Your task
Search the records that follow and extract every line containing the string "built".

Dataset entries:
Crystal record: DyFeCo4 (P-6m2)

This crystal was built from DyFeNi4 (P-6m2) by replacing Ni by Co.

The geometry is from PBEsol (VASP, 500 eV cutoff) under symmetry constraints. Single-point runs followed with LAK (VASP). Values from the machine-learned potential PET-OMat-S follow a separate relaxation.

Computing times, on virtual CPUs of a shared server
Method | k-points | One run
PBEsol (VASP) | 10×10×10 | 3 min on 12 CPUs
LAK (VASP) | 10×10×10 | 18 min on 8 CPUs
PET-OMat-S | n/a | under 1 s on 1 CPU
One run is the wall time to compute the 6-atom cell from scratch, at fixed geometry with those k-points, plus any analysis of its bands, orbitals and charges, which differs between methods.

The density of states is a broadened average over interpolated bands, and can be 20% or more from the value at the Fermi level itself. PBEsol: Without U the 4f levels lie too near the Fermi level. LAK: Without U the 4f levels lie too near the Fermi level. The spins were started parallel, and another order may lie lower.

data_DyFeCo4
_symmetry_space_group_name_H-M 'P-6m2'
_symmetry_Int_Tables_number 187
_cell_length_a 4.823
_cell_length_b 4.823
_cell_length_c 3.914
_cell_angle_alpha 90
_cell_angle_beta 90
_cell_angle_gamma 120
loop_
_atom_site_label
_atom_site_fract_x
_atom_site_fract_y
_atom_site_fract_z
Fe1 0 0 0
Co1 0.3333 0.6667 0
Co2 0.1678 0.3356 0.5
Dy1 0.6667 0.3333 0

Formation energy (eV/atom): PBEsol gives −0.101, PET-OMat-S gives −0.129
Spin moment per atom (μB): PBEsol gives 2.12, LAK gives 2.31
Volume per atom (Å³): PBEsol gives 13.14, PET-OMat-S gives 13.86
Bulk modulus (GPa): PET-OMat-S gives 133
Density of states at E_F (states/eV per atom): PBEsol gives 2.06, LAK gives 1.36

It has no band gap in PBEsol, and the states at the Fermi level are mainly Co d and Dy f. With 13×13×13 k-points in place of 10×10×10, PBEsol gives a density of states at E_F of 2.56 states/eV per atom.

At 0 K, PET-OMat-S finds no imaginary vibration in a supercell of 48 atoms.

==

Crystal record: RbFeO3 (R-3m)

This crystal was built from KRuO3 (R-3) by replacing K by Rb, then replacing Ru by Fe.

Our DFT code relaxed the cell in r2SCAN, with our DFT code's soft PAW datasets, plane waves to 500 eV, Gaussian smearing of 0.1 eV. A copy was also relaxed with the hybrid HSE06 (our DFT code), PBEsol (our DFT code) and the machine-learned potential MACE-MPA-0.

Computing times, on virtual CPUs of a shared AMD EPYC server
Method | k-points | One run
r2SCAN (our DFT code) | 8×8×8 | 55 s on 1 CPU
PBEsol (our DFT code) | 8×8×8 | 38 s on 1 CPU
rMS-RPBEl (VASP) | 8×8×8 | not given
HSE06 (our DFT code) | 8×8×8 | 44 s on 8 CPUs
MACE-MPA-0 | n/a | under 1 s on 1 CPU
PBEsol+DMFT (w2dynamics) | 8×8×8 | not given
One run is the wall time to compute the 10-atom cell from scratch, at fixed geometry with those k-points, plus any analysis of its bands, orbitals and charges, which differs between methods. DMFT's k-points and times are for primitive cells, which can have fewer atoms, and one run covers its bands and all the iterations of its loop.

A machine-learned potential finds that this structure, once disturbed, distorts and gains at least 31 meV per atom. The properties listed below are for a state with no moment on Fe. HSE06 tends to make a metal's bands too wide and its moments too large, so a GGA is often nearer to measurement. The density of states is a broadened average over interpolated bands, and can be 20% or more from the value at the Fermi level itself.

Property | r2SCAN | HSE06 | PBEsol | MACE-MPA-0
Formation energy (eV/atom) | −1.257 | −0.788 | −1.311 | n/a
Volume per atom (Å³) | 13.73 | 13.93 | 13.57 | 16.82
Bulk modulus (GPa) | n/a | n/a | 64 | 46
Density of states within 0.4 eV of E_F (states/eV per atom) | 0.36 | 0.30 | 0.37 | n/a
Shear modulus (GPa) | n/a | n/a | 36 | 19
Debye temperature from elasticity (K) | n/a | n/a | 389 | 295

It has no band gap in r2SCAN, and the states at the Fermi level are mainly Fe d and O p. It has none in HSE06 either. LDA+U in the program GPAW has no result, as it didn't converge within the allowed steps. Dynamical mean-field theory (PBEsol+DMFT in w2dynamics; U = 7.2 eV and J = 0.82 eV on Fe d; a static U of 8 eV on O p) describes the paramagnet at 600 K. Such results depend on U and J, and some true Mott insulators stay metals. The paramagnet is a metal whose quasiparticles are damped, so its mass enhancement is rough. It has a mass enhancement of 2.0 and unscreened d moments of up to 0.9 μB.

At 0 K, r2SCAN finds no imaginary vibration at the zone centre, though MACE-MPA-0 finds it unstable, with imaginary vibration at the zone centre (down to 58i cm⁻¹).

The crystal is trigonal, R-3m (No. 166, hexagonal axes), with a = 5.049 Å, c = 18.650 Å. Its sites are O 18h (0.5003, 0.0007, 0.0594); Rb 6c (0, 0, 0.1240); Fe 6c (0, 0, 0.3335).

Finished task
This crystal was built from DyFeNi4 (P-6m2) by replacing Ni by Co.
This crystal was built from KRuO3 (R-3) by replacing K by Rb, then replacing Ru by Fe.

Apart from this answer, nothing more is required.